Yuxuan Cui
Fine Arts

© Yuxuan Cui © © Yuxuan Cui © Yuxuan Cui © Yuxuan Cui

Cooperation scholarship
Funded by the Mondriaan Fund


Yuxuan Cui (b.1999, Changchun, China) is a visual artist and storyteller currently based in Rotterdam, NL. Yuxuan holds a BA from School of Foreign Studies & School of Arts, Nanjing University, and obtains a MA in Fine Arts at Hogeschool voor de Kunsten Utrecht (HKU). Working primarily with photography and moving images, Yuxuan’s practice moves between fiction, documentary, and artistic research.

Her work examines how geopolitics, historical memory, and colonial legacies are inscribed in peripheral and transitional landscapes. Through field-based research and embodied engagement, she approaches archives not as static repositories but as sites that are continuously activated and reinterpreted. By intervening in both physical locations and archival materials, her work seeks to reveal what is often overlooked or suppressed, destabilizing fixed narratives and allowing meanings to remain open, ambiguous, and flexible across fragmented temporalities and terrains.
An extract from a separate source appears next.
3.68, "rev-vdW-DF2": 3.61, "optB88-vdW": 3.66, "HSE06-D3(BJ)": 3.69, "ωB97M-V": 3.8}, {"member": "tBuCOOH [pivalic acid]", "note": "C₅H₉O₂* + H₂ → tBuCOOH + H*. In r²SCAN+rVV10 that rate is 10^-14.6 s⁻¹.", "r²SCAN+rVV10": 2.86, "rev-vdW-DF2": 2.81, "optB88-vdW": 2.89, "HSE06-D3(BJ)": 2.85, "ωB97M-V": 3.05}], "agreement": {"margin": 0.05, "all methods": {"on_each_member's_sign": {"agree": 13, "disagree": 0}, "on_each_pair's_order": {"agree": 57, "disagree": 0, "too_close_to_tell": 21}}, "rev-vdW-DF2 against r²SCAN+rVV10": {"on_each_member's_sign": {"agree": 13, "disagree": 0}, "on_each_pair's_order": {"agree": 62, "disagree": 0, "too_close_to_tell": 16}, "mean_difference": -0.0685, "mean_absolute_difference_as_percent_of_the_mean_size": 2.2, "mean_absolute_difference_in_changes_between_members_as_percent_of_their_mean_size": 4.6}, "optB88-vdW against r²SCAN+rVV10": {"on_each_member's_sign": {"agree": 13, "disagree": 0}, "on_each_pair's_order": {"agree": 58, "disagree": 0, "too_close_to_tell": 20}, "mean_difference": 0.00385, "mean_absolute_difference_as_percent_of_the_mean_size": 0.9, "mean_absolute_difference_in_changes_between_members_as_percent_of_their_mean_size": 7.5}, "HSE06-D3(BJ) against r²SCAN+rVV10": {"on_each_member's_sign": {"agree": 13, "disagree": 0}, "on_each_pair's_order": {"agree": 61, "disagree": 0, "too_close_to_tell": 17}, "mean_difference": -0.0185, "mean_absolute_difference_as_percent_of_the_mean_size": 0.7, "mean_absolute_difference_in_changes_between_members_as_percent_of_their_mean_size": 7.0}, "ωB97M-V against r²SCAN+rVV10": {"on_each_member's_sign": {"agree": 13, "disagree": 0}, "on_each_pair's_order": {"agree": 60, "disagree": 0, "too_close_to_tell": 18}, "mean_difference": 0.159, "mean_absolute_difference_as_percent_of_the_mean_size": 5.1, "mean_absolute_difference_in_changes_between_members_as_percent_of_their_mean_size": 13.6}}}]}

She has participated in residencies at Brutus Lab (2024), Het Wilde Weten (2024), and the Salzburg International Summer Academy of Fine Arts (2022). Her work has been exhibited at Waterliniemuseum Fort bij Vechten (2024), Kunsthal Gent (2024), the Limburg Biennial at Marres House for Contemporary Culture (2024), BAK (2023), Nanjing Art Fair International (2023), Pingyao International Photography Festival (2023), and Miami New Media Festival (2022). In 2025, she received grants from the Mondriaan Fund, CBK Rotterdam, and the One Way Street Foundation, Sailor Project.

During her residency at Villa Kamogawa, Yuxuan will investigate Japanese Buddhist architecture as a transnational and colonial infrastructure in East Asia. Centering on Higashi Honganji in Kyoto, her research will trace the afterlives of colonial-era religious sites in Northeast China and Shanghai. Through moving images, photography, archives, and spatial installation, she will explore how sacred spaces shift in function and meaning across histories of religion, colonial power, and modernity.